You can may want to add non-gzipped VCF import to the tests just in case.

shenghuanjie commented 5 years ago

I have the same error using version 1.8.0 on R 3.5.1. The problem only occurs when I read in large files. (>3G)

when I run it using snakemake in my workflow. I got the error:

Scanning file to determine attributes.
Error in .vcf_stats_gz(file, nrows = nrows, skip = skip, verbose = as.integer(verbose)) :

  std::bad_alloc
Calls: read.vcfR -> .vcf_stats_gz
Execution halted

However, when I run it in R, it returns:

Scanning file to determine attributes.

 *** caught segfault ***
address (nil), cause 'memory not mapped'

Traceback:
 1: .vcf_stats_gz(file, nrows = nrows, skip = skip, verbose = as.integer(verbose))
 2: read.vcfR(file = "/global/home/groups/pl1data/pl1_sudmant/shenghuanjie/temp/phg000520
.v2.GTEx_MidPoint_Imputation.genotype-calls-vcf.c1/GTEx_Analysis_20150112_OMNI_2.5M_5M_45
0Indiv_chr1to22_genot_imput_info04_maf01_HWEp1E6_ConstrVarIDs.vcf.gz")

Possible actions:
1: abort (with core dump, if enabled)
2: normal R exit
3: exit R without saving workspace
4: exit R saving workspace

Here is my sessionInfo() in R:

R version 3.5.1 (2018-07-02)
Platform: x86_64-conda_cos6-linux-gnu (64-bit)
Running under: Scientific Linux 7.4 (Nitrogen)

Matrix products: default
BLAS/LAPACK: /global/home/users/shenghuanjie/miniconda3/lib/R/lib/libRblas.so

locale:
[1] C

attached base packages:
[1] stats     graphics  grDevices utils     datasets  methods   base

other attached packages:
[1] vcfR_1.8.0

loaded via a namespace (and not attached):
 [1] Rcpp_0.12.18      lattice_0.20-35   ape_5.1           viridisLite_0.3.0
 [5] permute_0.9-5     MASS_7.3-50       grid_3.5.1        nlme_3.1-137
 [9] magrittr_1.5      vegan_2.5-4       Matrix_1.2-14     pinfsc50_1.1.0
[13] tools_3.5.1       parallel_3.5.1    compiler_3.5.1    cluster_2.0.7-1
[17] mgcv_1.8-24
knausb commented 5 years ago

Hi Huanjie, can you please provide a minimal reproducible example? I've put some suggestions on how to do this here. Thank you!
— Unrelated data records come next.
Simulation summary

* 1T-hafnium diselenide in P-3m1: PBE+D3(BJ) (remark: without LO-TO splitting) highest-frequency Γ mode without LO–TO splitting 219 1/cm
* Pb$_3$SnNb$_2$O$_9$ in P-3m1: SevenNet-l3i5 (machine-learned potential) (remark: without LO-TO splitting) highest-frequency Γ mode without LO–TO splitting 745 1/cm
* Zr$_5$C$_2$N$_3$ in R-3m: DFT (PBE) (remark: doubtful: it includes the strain energy of another functional's geometry) E$_{form}$ -1.4 eV atom⁻¹
* Ge$_2$VBiS$_5$ in P3m1, at 3 gigapascals: r²SCAN+rVV10 maximum spin magnetic moment on a single atom 1.929 μ_B
* Al2PAs in P-4m2: HSE06 hybrid DFT calculated band gap E$_g$ 2.1 eV
* perovskite-type Mn$_4$C: TPSS (remark: doubtful) electronic density of states near the Fermi level (within about 0.2 eV) 0.725 states/eV per atom, maximum spin magnetic moment on a single atom 3.507 μ_B
* AuAg$_2$CuIn$_{12}$ in Pmm2: r2SCAN meta-GGA lattice parameter a 4.682 Å, unit-cell parameter b 5.974 Å, lattice parameter c 14.00 Å, volumetric mass density 7.863 g/cm^3, ⟨d$_{NN}$⟩ 2.788 Å, distance from gold to the closest atom in its first coordination shell 2.785 Å
* In3GaAlSb5 in P1, P1 order with 40% unlike pairs: PET-OMat-S (machine-learned potential) atomic volume 34 Å3/atom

DFT results

Calculations on Mg23HgZn8Te32 [P-42m] with HSEsol yield a computed band gap of 2.62 eV.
Calculated properties

With r2SCAN with HSE06 band edges, we obtain for Al on Mg's site in MgF2 [Pbcn] (in the growth that favours it most) (remark: further charges may be stable) a formation energy for EF in the middle of the band gap of -1.50 eV.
Task: estimate the HISS result for a neutral P-on-B antisite (next to 3 N and 1 P) in B3N2P (space group C222) (24-atom cell).
Answer: computed largest spacing between adjacent energy levels near the Fermi level 2.886 eV and computed HOMO-LUMO gap 2.886 eV

Q: What does PBEsol give for AgBaO₆SbSr (space group #82)?
A: The bulk modulus is 116 GPa.

Task: estimate the PBEsol result for yttrium on the niobium site (Y(Nb)) (5-fold site) in γ-N₃Nb₄ (space group #139) (1 of 20 replaced).
Answer: D(E) averaged from about 0.4 eV below to about 0.4 eV above EF 0.414 states/eV per atom

Q: What does r2SCAN give for the (11-20) surface of Ti2Ru4PtAl3 (space group R3m) (4.3 Å film)?
A: The D(E) averaged from about 0.2 eV below to about 0.2 eV above EF is 0.709 states/eV per atom.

Computed values

Ge9Si (I-4), neutral Ge-on-Si antisite, 40-atom cell
functional: GFN1-xTB (tight binding)
calculated gap between filled and empty levels: 0.000 eV

monoclinic ordered Mn4OsSi0.5Ge0.5 (C2/m, monoclinic)
functional: r2SCAN+rVV10
magnetic moment: 2.27 μB/atom

rhombohedral ordered Cd0.4Zn0.6S0.2Se0.8 (R3m, rhombohedral), neutral Zn vacancy defect (site 1 of 3), 30-atom host supercell, chemical potentials taken from the elemental phases
functional: DFT (r2SCAN)
formation energy: 3.75 eV

epsilon-indium monoselenide, Au replacing In (site 2 of 2), 1 of 16 replaced
functional: DFT (LDA)
remark: doubtful: it includes the strain energy of another functional's geometry
substitution energy: 1.67 eV

tetragonal Ni5Cu4 (I4/mmm, tetragonal)
functional: EAM (force field)
elastic constant C44: 109.8 GPa
Poisson's ratio (Hill average): 0.279
longitudinal speed of sound in a polycrystal: 5.280 km/s
transverse speed of sound in a polycrystal: 2.922 km/s
elastic Debye temperature: 432.1 K

rock-salt scandium nitride (Fm-3m, cubic)
functional: M06-SX
calculated band gap: 1.16 eV
experimental value: band gap = 0.9 eV

NaAgCdSe2 (P3m1)
functional: DFT (r2SCAN)
remark: doubtful: the gap is so narrow that the bands may be inverted
electron effective mass: 0.10 m_e

tetragonal Nb2Cu(101) (I4/mcm, tetragonal), 13.3 Å thick layer
functional: optB86b-vdW
density of states within about 0.2 eV of the Fermi level: 1.164 states/eV per atom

Calculated properties

formula, space group, case, theory, remark, E_vac − E_VBM [eV]
Pb5S4Se, I4/m, "(100) surface, 9.4 Å film", hybrid DFT (HSE06), -, 4.85
PdRb2O2(0 1 0) slab, "Immm, orthorhombic", 12.3 Å thick, DFT (r2SCAN), -, 2.43
AgLaCaTe3(0 1 0) slab, "P21/m, monoclinic", 8.7 Å thick, TASK, -, 4.95
ZnHgMgTe3(0 1 0) slab, "Cm, monoclinic", 4.5 Å thick, r²SCAN+D4, -, 5.64
Lu2Te3 (lutetium sesquitelluride), "Fddd, orthorhombic", "(1 0 0) slab, 8.4 Å thick", SG4, -, 4.90
Pt2HfS6, "R-3, rhombohedral", "free-standing 2D crystal, 1L", vdW-DF3-opt1, -, 6.30
TeSe2, R-3m, "sheet, 3 layers", TPSS, -, 5.50
α-sodium metathioantimonite(0 0 1) slab, -, 8.5 Å thick, DFT-PBEsol, -, 4.49
MoSSe, -, "substitutional phosphorus impurity at the sulfur site in a sheet, substitution level 1/12", DFT (LDA), doubtful, 6.00
SnGe(0 0 1) slab, "P21, monoclinic", "d_slab = 15.1 Å, hydrogen termination", SOGGA, -, 4.72
BaLi2SiTe4(1 0 0) slab, "I-42m, tetragonal", 7.5 Å thick, DFT-PBEsol, -, 5.68
CsHg2GaSe4, I222, "(010) surface, 12.4 Å film", hybrid DFT (HSE06), -, 6.20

Calculations on PtSnTe2Cl2 (R-3m) with r2SCAN+rVV10 yield a mean atomic volume of 28.8 A^3/atom.

With DFT (r2SCAN), we obtain for Ca8Pd (Fm-3m) a mean atomic volume of 39.7 A^3/atom.

Calculations on PbInSeI (R3m) with r2SCAN+rVV10 yield a mean atomic volume of 34.1 A^3/atom.

Calculations on GaBP2 (P-4m2) with DFT (r2SCAN) yield a mean atomic volume of 15.7 A^3/atom.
Q: What does r2SCAN meta-GGA give for tetragonal La5AgAu4 [P4/mmm]?
A: The unscreened Drude plasma energy is 5.10 eV, the lowest bare plasma energy over all polarisations is 4.64 eV, the energy of the lowest plasmon mode is 10.44 eV, the plasmonic figure of merit −ε′/ε″ at 633 nm is 0.25, the opaque-surface solar absorptance α_sol is 38 % and the VLT (10 nm film) is 34 %.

When the I_Te defect (site 1 of 2) in Al2TeSe [P3m1, #156] (1 in 8) is calculated with r2SCAN, the total magnetization of the cell is 1 Bohr magnetons and the maximum atom-resolved spin moment is 0.061 Bohr magnetons.
When the Bi_Mo defect in WMoSSe3 [P3m1, #156] (1 in 4) is calculated with PBEsol (remark: doubtful), the total magnetization of the cell is 0.000 Bohr magnetons and the maximum atom-resolved spin moment is 0.000 Bohr magnetons.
DFT results

According to PBEsol, a nickel atom occupying a copper lattice site (Ni_Cu) (site 1 of 3) in Cu3Ga3Se2Te4 (#5) (1 in 6) (remark: doubtful: the moment doesn't fit the electron count, so bands are partly filled on this k-mesh) has a net spin moment of the cell of 0.727 μB and a largest spin moment on one atom of 0.443 μB. According to r2SCAN+rVV10, neutral antisite molybdenum on the tellurium sublattice (Mo_Te) (next to 3 Mo) in WMo3S4Te4 (#25) (24-atom cell) has a net spin moment of the cell of 2 μB and a largest spin moment on one atom of 1.738 μB. According to r2SCAN+rVV10, a germanium atom occupying an aluminum lattice site (Ge_Al) in In5AlN5As (#156) (1 in 4) (remark: doubtful: the moment doesn't fit the electron count, so bands are partly filled on this k-mesh) has a net spin moment of the cell of 0.778 μB and a largest spin moment on one atom of 0.137 μB. At the r²SCAN level, a neutral vacant lanthanum site (Va_La) in LaFe2 (#227) (24-atom cell) (remark: doubtful) shows a net spin moment of the cell of 33.85 μB. At the PBEsol level, a chlorine atom occupying an iodine lattice site (Cl_I) (site 1 of 2) in CsCrI3 (#60) (1 in 24) shows a net spin moment of the cell of 32 μB and a largest spin moment on one atom of 3.749 μB. At the r2SCAN+D3(BJ) level, a neutral Ge vacancy in Ti3GeO8 (P-4m2) (48-atom cell) shows a net spin moment of the cell of 4 μB and a largest spin moment on one atom of 0.778 μB. At the vdW-DF-cx level, neutral antisite phosphorus on the aluminum sublattice (P_Al) (next to 4 P) in Al5NP4 (#82) (30-atom cell) shows a net spin moment of the cell of 0.000 μB and a largest spin moment on one atom of 0.000 μB. At the PBEsol level, a neutral vacant strontium site (Va_Sr) in Rb2SrCaAs2 (#115) (24-atom cell) shows a net spin moment of the cell of 1.998 μB and a largest spin moment on one atom of 0.135 μB.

shenghuanjie commented 5 years ago

Thank you . Problem solved by devtools::install_github(repo="knausb/vcfR") following this issue. Now I'm getting new errors:

Error in extract.gt(x) : ID column contains non-unique names
Calls: vcfR2genlight -> extract.gt
Execution halted

It's probably something wrong in my file. Apparently, the original error only occurs when I used the entire dataset but not a small sample with the first 1000 lines. Unfortunately, I'm not allowed to share any data because they are sensitive data subjected to Protection Level 1 (PL1). I will try to identify the issue.
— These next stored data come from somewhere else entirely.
Calculated properties

| compound | space group | case | method | remark | result |
|---|---|---|---|---|---|
| wurtzite GaN | P63mc | B on Ga's site, charge +1, spin 1/2, about C3v symmetry, nucleus: Ga with 4 N at 1.93 to 1.94 Å, 1.93 Å from the atom with the most spin, mean of 3 alike | hybrid DFT (HSE06) | the isotropic part lacks core polarization | ⁶⁹Ga isotropic hyperfine coupling -97.7 MHz; axial hyperfine coupling constant b of ⁶⁹Ga (with A∥ = a + 2b) -0.60 MHz |
| the aqueous half-reaction [MoO2(OH)(H2O)3]⁺ + e⁻ ⇌ [MoO(OH)3(H2O)] + H2O | - | - | PBE0-D3(BJ)/SMD//B3LYP-D4 with no outer waters and a literature proton hydration energy | the same calculation in ωB97M-V/SMD missed its lab check; the method's mean absolute error on like measurements is 0.38 V | standard redox potential (vs. SHE) 0.40 V |
| free-standing (111) slab of polar orthorhombic (Pca21) HfO2 with 5 cation layers | - | polar axis c, with 4 H2O taken up on each face and 1 × (H⁺ taken off on the positive face and H⁺ added on the negative face) per 45 Å² cell | r²SCAN on r²SCAN+rVV10 geometries | not checked against measurements; some molecules are loosely bound and turn easily; sensitive to the arrangement of H | vacuum level offset ΔE_vac (positive polar face minus negative polar face) 1.00 eV |
| clean W(110) surface | - | reaction [C6H13S]* + HfCl4 → Cl* + [C6H13S]HfCl3 at a full inhibitor layer of hexanethiol (bound by HexSH → C6H13S* + ½ H2; 6.1 per nm²), 1.48 nm² cell | rev-vdW-DF2//r²SCAN+rVV10 | not checked against measurements; a higher saddle may lie on the way; an unconfirmed saddle | energy of the transition state with respect to the separated reactants 2.25 eV; activation energy from the adsorbed state 2.45 eV |
| diamond cubic Si | - | B_i defect, charge 0, spin 1/2, about Cs symmetry, nucleus: Si with 4 Si at 2.32 to 2.38 Å, 4.58 Å from the atom with the most spin | r²SCAN on HSE06 geometries | this charge is never the stable one; rough, as it's sensitive to the k-mesh; the isotropic part lacks core polarization | ²⁹Si isotropic hyperfine coupling constant -5.04 MHz; axial component b of the ²⁹Si hyperfine tensor (A∥ = a + 2b) -2.66 MHz |
| non-crystalline In–Ga–Zn oxide with [In]:[Ga]:[Zn] = 2:1:3 | - | Ga atom (bonded to 4 O; to 5 O without the defect; 2.27 Å from the defect) at an O vacancy (charge +2; the missing O was bonded to 2 In, 1 Ga and 1 Zn; nearest metals In at 2.2 Å, Ga at 2.3 Å, In at 2.3 Å, Zn at 2.9 Å and Zn at 3.4 Å) | HSE06 on r²SCAN geometries | such values missed their lab check; a learned potential made the glass; includes a lasting rearrangement of the glass; the sign means little, as η is near 1 | ⁷¹Ga quadrupolar coupling constant C_Q -12.7 MHz |
| non-crystalline In–Ga–Zn oxide with [In]:[Ga]:[Zn] = 10:1:1 | - | In atom (bonded to 5 O and 1 H; to 6 O without the defect; 2.21 Å from the defect) at an O vacancy holding one H (charge -1; as H on metal; the missing O was bonded to 4 In; nearest metals In at 2.2 Å, In at 2.2 Å, In at 2.2 Å, In at 2.3 Å and In at 3.6 Å) | LAK on r²SCAN geometries | such values missed their lab check, which had only other elements; a learned potential made the glass; it may ionize in a larger cell; metals trap two of the electrons, and in HSE06 such forms are almost never as stable as charge +1; the sign means little, as η is near 1 | ¹¹⁵In nuclear quadrupole coupling constant (C_Q) -226 MHz |
| Cu_4 on clean RuAl(110) | - | unreacted with the surface | r²SCAN+rVV10 | this method missed its lab check; the program warned about an electronic state; the slab's magnetism may be an artefact | energy of the heaped or upright form less the flat-lying form 1.15 eV |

knausb commented 5 years ago

Agreed! Please do not share your data if it is sensitive. In section 1.6.1 part 3 of the VCF specification it states that the ID column should contain unique identifiers. From the error message you've reported I'd guess this is your issue. You can subset your vcfR object using the square brackets.

data("vcfR_test")
vcfR_test[1:2,]

This should help you identify the offending line(s). Good luck!
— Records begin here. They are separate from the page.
Calculated properties

We ran LDA + Kubo-Greenwood on PBEsol geometries on amorphous ZrSi2 (melt-quenched, atoms at rest) (remark: the same calculation in r2SCAN missed its lab check on glasses; such Si-rich glasses come out far too low; a learned potential made the glass) and found that its zero-temperature resistivity is 156 micro-ohm cm. We ran PBEsol + Kubo-Greenwood on randomly placed interstitial O atoms in PtSi [Pnma] (12.0 per 100 lattice sites, atoms at rest, averaged over directions) (remark: not checked against measurements; the perfect host distorts too; part may come from the host's own distortion; the lattice partly rebuilt itself on relaxing; a cell changed shape, which a film might not allow; not fully relaxed) and found that its ρ0 is 270 micro-ohm cm and its residual resistivity per unit defect concentration is 22 μΩ cm per % of sites. When aluminum atoms randomly occupying molybdenum lattice sites in Mo₃Al [No. 223] (12.0 defects per 100 lattice sites, i.e. 16% of the Mo sublattice, static lattice, directionally averaged) is calculated with PBEsol + Kubo-Greenwood (remark: not checked against measurements), the ρ0 is 148 micro-ohm cm and the residual resistivity per unit defect concentration is 12 μΩ cm per % of sites. We ran LDA + Kubo-Greenwood on PBEsol geometries on randomly placed Cl atoms on Rh sites in RhAl [Pm-3m] (6.1 per 100 lattice sites, or 12% of the Rh sites, atoms at rest, averaged over directions) (remark: not checked against measurements; many defects may have changed form on relaxing) and found that its ρ0 is 185 micro-ohm cm and its residual resistivity per unit defect concentration is 30 μΩ cm per % of sites.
DFT results

Ba4LiZn (space group P4/mmm); vdW-DF-cx; volume 42.7 Å³ per atom
PdAlTe4 (space group C2/m), -2.4% biaxial strain in the (001) plane; optB88-vdW; volume 26.1 Å³ per atom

CsAlBr4 (space group Pnma), (100) surface, 12.6 Å film / PBE / electron affinity: 2.45 eV
CsLi3S2 (space group P-3m1), P substituting for S, 1 in 12 / PBE / substitution energy E_sub: 3.34 eV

ruqianl commented 5 years ago

I'm having the same error. The strange thing is that all my vcf files were produced using the same command. There is only one file that triggers the error. Still quite confused.

Any suggestions?

RL

knausb commented 5 years ago

Hi @Rachael-rq ,

This issue does not appear to have identified an actionable item. So adding to it does not appear as if it will help you. If you'd like help I suggest you open a new issue and include a minimal reproducible example so that there may be something for me to address. I've put some suggestions on how to do this here. Thank you!

argymeg commented 5 years ago

Hi,

Thought I should leave here for the record that I was also having this problem with just one of ~200 files, still can't figure out what made it different from every other one, but in any case everything works fine after installing the development version.